Re: [PATCH v2 06/18] arm64: arch_timer: Add infrastructure for multiple erratum detection methods
From: Daniel Lezcano
Date: Wed Mar 29 2017 - 11:12:21 EST
On Wed, Mar 29, 2017 at 03:56:52PM +0100, Marc Zyngier wrote:
> On 29/03/17 15:27, Daniel Lezcano wrote:
> > On Tue, Mar 28, 2017 at 04:38:41PM +0100, Marc Zyngier wrote:
> >> On 28/03/17 15:55, Daniel Lezcano wrote:
> >>> On Tue, Mar 28, 2017 at 03:48:23PM +0100, Marc Zyngier wrote:
> >>>> On 28/03/17 15:36, Daniel Lezcano wrote:
> >>>>> On Tue, Mar 28, 2017 at 03:07:52PM +0100, Marc Zyngier wrote:
> >>>>>
> >>>>> [ ... ]
> >>>>>
> >>>>>>>>> -bool arch_timer_check_global_cap_erratum(const struct arch_timer_erratum_workaround *wa,
> >>>>>>>>> - const void *arg)
> >>>>>>>>> +bool arch_timer_check_cap_erratum(const struct arch_timer_erratum_workaround *wa,
> >>>>>>>>> + const void *arg)
> >>>>>>>>> {
> >>>>>>>>> - return cpus_have_cap((uintptr_t)wa->id);
> >>>>>>>>> + return cpus_have_cap((uintptr_t)wa->id) | this_cpu_has_cap((uintptr_t)wa->id);
> >>>>>>>>
> >>>>>>>> Not quite.
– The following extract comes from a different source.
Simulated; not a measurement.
{"formula": "Sr3AgSn2", "space_group": "Pnma", "property": "relaxed structure and formation energy", "method": {"name": "r²SCAN", "program": "dft", "known_error": "On alloys and other crystals with few anions or none in our tests, it missed measured formation enthalpies by 0.05 eV per atom and volumes by 1.5% on average. Its competing phases and elements may have used any of our builds. Put on one zero, their energies agreed within 0.13 meV per atom in nine of ten, but about one magnetic run in fifty ended in another state."}, "notes": ["A learned potential took the relaxation's first steps, and DFT finished it. No distortion of lower symmetry was looked for, except any that an order of spins or orbitals brings, so the crystal may be unstable against one.", "The values with spin–orbit coupling rest on a further run, with no atom moved. All the others leave it out.", "The hull is built from a list of measured and predicted phases of these elements, in the same method. Most of those were relaxed by a learned potential and then loosely by DFT, which in a few left the potential's cell as it was.", "In our tests the cohesive energies of 22 transition metals missed by 0.4 eV per atom on average, and a compound carries its elements' errors in proportion.", "The states at the Fermi level are averaged over about 0.1 eV.", "A label such as Sr1 counts that element's sites, in the structure's order.", "The formation energy is relative to fcc Sr (ferromagnetic in r²SCAN, unlike the real metal; the moments lower that metal by about 8 meV per Sr atom), fcc Ag and grey Sn.", "Our list of phases has no other structure of this formula, so none was compared.", "r²SCAN puts grey tin, the reference for Sn, about 0.1 eV per atom too far below white tin, the metal (against the real difference in Mehl et al., arXiv:2010.07168). So a metal's formation energy can be about 0.1 eV too high for each Sn atom, as our fit to measured intermetallics also finds, with a wide scatter. That changes its energy above the hull only where elemental Sn is a competing phase."], "values": {"formation_energy_eV_per_atom": -0.629, "energy_above_hull_meV_per_atom": 37, "cohesive_energy_eV_per_atom": 3.09, "band_gap_eV": 0.0, "states_at_fermi_level_per_eV_per_atom": 0.76, "unenhanced_sommerfeld_coefficient_mJ_per_K2_per_mol_of_atoms": 1.79, "density_g_per_cm3": 4.89, "volume_Å3_per_atom": 34.41, "magnetic_order": "none", "formation_energy_with_spin_orbit_eV_per_atom": -0.632, "band_gap_with_spin_orbit_eV": 0.0, "states_at_fermi_level_with_spin_orbit_per_eV_per_atom": 0.74, "dimensions_of_bonding": 3, "is_polar": false, "nearest_neighbours_Å": {"Ag–Sn": 2.85, "Sr–Ag": 3.29}, "neighbours": {"Sr1": "1 Ag at 3.43 Å, 5 Sn (2 at 3.44, 2 at 3.49 and 1 at 3.63 Å) and 7 Sr at 4.25 to 4.55 Å", "Sr2": "2 Ag at 3.29 Å, 5 Sn (4 at 3.47 to 3.52 and 1 at 4.22 Å) and 5 Sr (1 at 4.02, 2 at 4.20 and 2 at 4.37 Å)", "Sr3": "3 Ag (2 at 3.36 and 1 at 3.41 Å), 5 Sn (1 at 3.45, 2 at 3.47 and 2 at 3.51 Å) and 5 Sr (1 at 4.02, 2 at 4.19 and 2 at 4.20 Å)", "Ag": "3 Sn (1 at 2.85 and 2 at 2.86 Å) and 6 Sr at 3.29 to 3.43 Å", "Sn1": "1 Ag at 2.85 Å and 8 Sr (7 at 3.47 to 3.63 and 1 at 4.22 Å)", "Sn2": "2 Ag at 2.86 Å (111° apart) and 7 Sr at 3.44 to 3.52 Å"}, "lowest_mixture_of_other_formulas": [{"formula": "Sr2Sn", "space_group": "Pnma", "share_of_atoms": 0.5, "formation_energy_eV_per_atom": -0.753, "structure_is_from": "the Materials Project"}, {"formula": "SrAgSn", "space_group": "Imm2", "share_of_atoms": 0.5, "formation_energy_eV_per_atom": -0.578, "structure_is_by_analogy": true}], "energy_above_that_mixture_meV_per_atom": 37}, "structure": {"cell": {"a": 13.33, "b": 4.704, "c": 13.171}, "sites": [["Sr", "4c", 0.0511, 0.25, 0.1239], ["Sr", "4c", 0.2148, 0.25, 0.8009], ["Sr", "4c", 0.3816, 0.25, 0.055], ["Ag", "4c", 0.1275, 0.25, 0.3728], ["Sn", "4c", 0.3047, 0.25, 0.494], ["Sn", "4c", 0.4789, 0.25, 0.812]], "relaxed_in": "r²SCAN", "before_relaxation": {"source": "a calculated one from the Alexandria database", "space_group": "Pnma", "cell": {"a": 13.336, "b": 4.882, "c": 12.66}, "sites": [["Sr", "4c", 0.0509, 0.25, 0.1218], ["Sr", "4c", 0.2154, 0.25, 0.8051], ["Sr", "4c", 0.3783, 0.25, 0.0614], ["Ag", "4c", 0.1243, 0.25, 0.3763], ["Sn", "4c", 0.3043, 0.25, 0.5032], ["Sn", "4c", 0.4787, 0.25, 0.8106]]}}, "notes_on_the_results": {"notes": ["The relaxed crystal is itself among the listed phases, one from Alexandria.", "No lower state came from starting with parallel or opposed spins. The first, coarse run had moments, which died in the relaxation."]}, "run_times": {"relaxation_and_ground_state": ["The learned potential PET-MAD, first guess at the structure, which DFT may not use (24 atoms): 10 s on 4 vCPUs (AMD EPYC).", "r²SCAN single point, 12 runs: from 24 s (24 atoms, 40 k-points, light settings) to 4.4 min (48 atoms, 24 k-points, spin-polarised, light settings) on 4 vCPUs, summing to 19 min.", "r²SCAN relaxation (24 atoms, 48 k-points, spin-polarised, 6 steps): 7 s on one H100 GPU.", "r²SCAN relaxation (24 atoms, 48 k-points, spin-polarised, 6 steps): 4.9 min on 4 vCPUs (AMD EPYC).", "r²SCAN single point with band energies (24 atoms, 81 k-points, bands at 87 k-points): 2.0 min on 4 vCPUs (AMD EPYC 9R45).", "r²SCAN single point with density of states (24 atoms, 32 k-points, 256-point k-mesh for the density of states): 1.7 min on 4 vCPUs (Intel Xeon 6975P-C).", "r²SCAN+SOC single point with density of states (24 atoms, 32 k-points, 256-point k-mesh for the density of states): 4.2 min on 16 vCPUs (AMD EPYC).", "Together these used 3.0 vCPU-hours and 7 s of an H100."]}}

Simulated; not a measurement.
{"material": "amorphous Zr₀.₇Nb₀.₃O₁.₃₁N₀.₅₆ on 4H-SiC", "family": "amorphous insulators on GaN and silicon carbide", "design": {"channel": "4H-SiC", "host": "Zr", "guest": "Nb", "share": 0.3, "nitrogen": 0.3}, "what": "one periodic stack of amorphous Zr₀.₇Nb₀.₃O₁.₃₁N₀.₅₆ and 4H-SiC(0001), with two interfaces", "formula": "Nb10Zr24C120H24N22O52Si120", "method": "Quenched from the melt with the learned potential PET-MAD, and partly relaxed in r²SCAN with the channel's inner planes held. The barriers use this stack's line-up, HSE06 edges for the channel, and dielectric-dependent PBE0 edges for the vibrating glass. The channel is two mirrored halves, whose backs are capped with hydrogen and face each other across a gap.", "check_against_measurements": {"summary": "Barriers for holes were compared with 18 photoemission values from three groups, mostly of simple oxides on GaN. A change of insulator within one group's values was 0.63 eV off, against 1.03 eV for predicting no change, but among the metal oxides alone it was hardly better than predicting no change. Barriers for electrons failed the same check (1.6 eV off, no better than no change), and oxynitrides, the interface's own dipole and the other properties are unchecked.", "properties": {"barrier for holes": {"bar": "missed, with an error in a change of 0.63 eV, where 0.5 was allowed and predicting no change gives 1.03", "least_change_taken_as_resolved": "0.65 eV"}}, "failed": {"barrier for electrons": "an error in a change of 1.63 eV, against a bar of 0.50 and 1.60 for predicting no change"}}, "known_limit": "Against 12 measured cases on GaN and SiC, ten of this method's conduction edges were within about 0.8 eV, as often high as low. MgO's was about 3 eV too low, and that of an oxide of Al and Ti 1.5 eV too high. So a change in the barrier for electrons between insulators was no better than predicting none.", "caveats": ["By our own rule, a cell is partly crystallised if its cations' strongest Bragg peak is over half a perfect crystal's. Glassy ones have 0.15 to 0.4 of it, and some lie between.", "The hybrid's gaps of these glasses can miss those of real films by about 2 eV either way. Silica's is 9.9 eV against a measured 8.9 (Afanas'ev and Stesmans, 2000), and MgO's barriers on GaN are 2.3 eV for holes and 0.1 for electrons, against a measured 1.2 and 2.8 (Supardan and colleagues, 2019)."], "quench_ps": 13.8, "partly_crystallised": false, "strongest_bragg_peak_of_the_cations": 0.264, "barriers_ev": {"electrons": -0.686, "holes": 0.968}, "r2scan_gap_at_one_k_point_ev": 1.801, "largest_force_left_ev_angstrom": 0.07, "structure_from_learned_potential": {"lattice_angstrom": [[9.228, 5.328, 0.0], [-9.228, 5.328, 0.0], [0.0, 0.0, 43.742]], "sites_fractional": [["Si", 0.0016, 0.5078, 0.628], ["Si", 0.1677, 0.841, 0.6262], ["Si", 0.0038, 0.0074, 0.6265], ["Si", 0.1667, 0.3392, 0.6268], ["Si", 0.3325, 0.6715, 0.6254], ["Si", 0.3361, 0.1778, 0.6241], ["Si", 0.5003, 0.5057, 0.6252], ["Si", 0.6662, 0.8403, 0.6274], ["Si", 0.4978, 0.0056, 0.6257], ["Si", 0.6657, 0.3406, 0.6296], ["Si", 0.834, 0.6731, 0.6283], ["Si", 0.834, 0.1742, 0.629], ["C", 0.1667, 0.6729, 0.6125], ["C", 0.3323, 0.0068, 0.6116], ["C", 0.1678, 0.174, 0.6114], ["C", 0.3334, 0.5049, 0.6119], ["C", 0.4996, 0.838, 0.6119], ["C", 0.504, 0.3413, 0.6116], ["C", 0.6679, 0.673, 0.6129], ["C", 0.8342, 0.0064, 0.6131], ["C", 0.667, 0.174, 0.6135], ["C", 0.8332, 0.505, 0.6138], ["C", 0.9999, 0.8372, 0.6124], ["C", 0.0, 0.3399, 0.6131], ["Si", 0.1661, 0.6673, 0.569], ["Si", 0.3329, 0.0009, 0.5686], ["Si", 0.1664, 0.1679, 0.5687], ["Si", 0.3331, 0.5005, 0.5688], ["Si", 0.5003, 0.8341, 0.5689], ["Si", 0.5015, 0.3348, 0.5687], ["Si", 0.6674, 0.668, 0.5693], ["Si", 0.8332, 0.0013, 0.5696], ["Si", 0.6673, 0.1687, 0.5698], ["Si", 0.833, 0.5004, 0.5699], ["Si", 0.9995, 0.8334, 0.5692], ["Si", 0.9994, 0.3342, 0.5696], ["C", 0.1667, 0.5, 0.5547], ["C", 0.3333, 0.8333, 0.5547], ["C", 0.1667, 1.0, 0.5547], ["C", 0.3333, 0.3333, 0.5547], ["C", 0.5, 0.6667, 0.5547], ["C", 0.5, 0.1667, 0.5547], ["C", 0.6667, 0.5, 0.5547], ["C", 0.8333, 0.8333, 0.5547], ["C", 0.6667, 1.0, 0.5547], ["C", 0.8333, 0.3333, 0.5547], ["C", 0.0, 0.6667, 0.5547], ["C", 0.0, 0.1667, 0.5547], ["Si", 0.1667, 0.5, 0.5114], ["Si", 0.3333, 0.8333, 0.5114], ["Si", 0.1667, 1.0, 0.5114], ["Si", 0.3333, 0.3333, 0.5114], ["Si", 0.5, 0.6667, 0.5114], ["Si", 0.5, 0.1667, 0.5114], ["Si", 0.6667, 0.5, 0.5114], ["Si", 0.8333, 0.8333, 0.5114], ["Si", 0.6667, 1.0, 0.5114], ["Si", 0.8333, 0.3333, 0.5114], ["Si", 0.0, 0.6667, 0.5114], ["Si", 0.0, 0.1667, 0.5114], ["C", 0.1667, 0.6667, 0.497], ["C", 0.3333, 0.0, 0.497], ["C", 0.1667, 0.1667, 0.497], ["C", 0.3333, 0.5, 0.497], ["C", 0.5, 0.8333, 0.497], ["C", 0.5, 0.3333, 0.497], ["C", 0.6667, 0.6667, 0.497], ["C", 0.8333, 0.0, 0.497], ["C", 0.6667, 0.1667, 0.497], ["C", 0.8333, 0.5, 0.497], ["C", 0.0, 0.8333, 0.497], ["C", 0.0, 0.3333, 0.497], ["Si", 0.1667, 0.6667, 0.4538], ["Si", 0.3333, 0.0, 0.4538], ["Si", 0.1667, 0.1667, 0.4538], ["Si", 0.3333, 0.5, 0.4538], ["Si", 0.5, 0.8333, 0.4538], ["Si", 0.5, 0.3333, 0.4538], ["Si", 0.6667, 0.6667, 0.4538], ["Si", 0.8333, 0.0, 0.4538], ["Si", 0.6667, 0.1667, 0.4538], ["Si", 0.8333, 0.5, 0.4538], ["Si", 0.0, 0.8333, 0.4538], ["Si", 0.0, 0.3333, 0.4538], ["C", 1.0, 0.5, 0.4395], ["C", 0.1667, 0.8333, 0.4395], ["C", 0.0, 0.0, 0.4395], ["C", 0.1667, 0.3333, 0.4395], ["C", 0.3333, 0.6667, 0.4395], ["C", 0.3333, 0.1667, 0.4395], ["C", 0.5, 0.5, 0.4395], ["C", 0.6667, 0.8333, 0.4395], ["C", 0.5, 1.0, 0.4395], ["C", 0.6667, 0.3333, 0.4395], ["C", 0.8333, 0.6667, 0.4395], ["C", 0.8333, 0.1667, 0.4395], ["Si", 1.0, 0.5, 0.3963], ["Si", 0.1667, 0.8333, 0.3963], ["Si", 0.0, 0.0, 0.3963], ["Si", 0.1667, 0.3333, 0.3963], ["Si", 0.3333, 0.6667, 0.3963], ["Si", 0.3333, 0.1667, 0.3963], ["Si", 0.5, 0.5, 0.3963], ["Si", 0.6667, 0.8333, 0.3963], ["Si", 0.5, 1.0, 0.3963], ["Si", 0.6667, 0.3333, 0.3963], ["Si", 0.8333, 0.6667, 0.3963], ["Si", 0.8333, 0.1667, 0.3963], ["C", 0.1667, 0.6667, 0.3818], ["C", 0.3333, 0.0, 0.3818], ["C", 0.1667, 0.1667, 0.3818], ["C", 0.3333, 0.5, 0.3818], ["C", 0.5, 0.8333, 0.3818], ["C", 0.5, 0.3333, 0.3818], ["C", 0.6667, 0.6667, 0.3818], ["C", 0.8333, 0.0, 0.3818], ["C", 0.6667, 0.1667, 0.3818], ["C", 0.8333, 0.5, 0.3818], ["C", 0.0, 0.8333, 0.3818], ["C", 0.0, 0.3333, 0.3818], ["H", 0.1667, 0.6667, 0.3574], ["H", 0.3333, 0.0, 0.3574], ["H", 0.1667, 0.1667, 0.3574], ["H", 0.3333, 0.5, 0.3574], ["H", 0.5, 0.8333, 0.3574], ["H", 0.5, 0.3333, 0.3574], ["H", 0.6667, 0.6667, 0.3574], ["H", 0.8333, 0.0, 0.3574], ["H", 0.6667, 0.1667, 0.3574], ["H", 0.8333, 0.5, 0.3574], ["H", 0.0, 0.8333, 0.3574], ["H", 0.0, 0.3333, 0.3574], ["Si", 0.9988, 0.4962, 1.0], ["Si", 0.1656, 0.8275, 0.9978], ["Si", 0.0001, 0.9951, 0.0003], ["Si", 0.1653, 0.3281, 0.9998], ["Si", 0.3316, 0.6639, 0.9999], ["Si", 0.332, 0.1614, 0.9994], ["Si", 0.4993,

Here, you're making all capability-based errata to be be
> >>>>>>>> global (if a single CPU in the system has a capability, then by
> >>>>>>>> transitivity cpus_have_cap returns true). If that's a big-little system,
> >>>>>>>> you end-up applying the workaround to all CPUs, including those unaffected.
> >>>>>>>>
> >>>>>>>> I'd rather drop cpus_have_cap altogether and rely on individual CPU
> >>>>>>>> matching (since we don't have a need for a global capability erratum
> >>>>>>>> handling yet).
> >>>>>>>
> >>>>>>> Ok, thanks.
> >>>>>>
> >>>>>> Quick update. I've just implemented this, and found out that getting rid
> >>>>>> of local/global has an unfortunate effect:
> >>>>>>
> >>>>>> Since we only probe the global errata (using ACPI for example) on the
> >>>>>> boot CPU path, we lose propagation of the erratum across the secondary
> >>>>>> CPUs. One way of solving this is to convert the secondary boot path to
> >>>>>> be aware of DT vs ACPI vs detection method of the month. Which isn't
> >>>>>> easy, since by the time we boot secondary CPUs, we don't have the
> >>>>>> pointers to the various ACPI tables anymore. Also, assuming we were
> >>>>>> careful and saved the pointers, the tables may have been unmapped. Fun.
> >>>>>
> >>>>> My proposal was supposed to prevent that. The detecion is done in the
> >>>>> subsystems, ACPI detects ACPI errata, DT detects DT errata and CPU detects CPU
> >>>>> errata. The drivers get the errata and enable the workaround. The id
> >>>>> association <-> errata self contains errata types (void *, char *, int). So
> >>>>> everything can be done in a CPU basis without local / global dance.
> >>>>
> >>>> I'm sorry, but it feels like a Jumbo-Jet sized hammer to try and squash
> >>>> a fly (I'm staying away from the frozen shark metaphor here). You're
> >>>> willing to add a whole list of things with private ids that need
> >>>> matching to kill a flag? I don't think this buys us anything but extra
> >>>> complexity and another maintenance headache.
> >>>
> >>> Well, it is like your approach except it is split in two steps.
> >>>
> >>> Can you explain where is the extra complexity ? May be I am missing the point.
> >>
> >> This is how I understand your approach:
> >>
> >> - Boot the first CPU
> >> - Build a list of errata discovered at that time
> >> - Apply erratum on the boot CPU if required, using a yet-to-be-invented
> >> private id matching mechanism,
> >> - Boot a secondary CPU
> >> - Apply erratum if required, parsing the list
> >> - Realise that you don't have the full list (this CPU comes with an
> >> erratum that was not in the initial list)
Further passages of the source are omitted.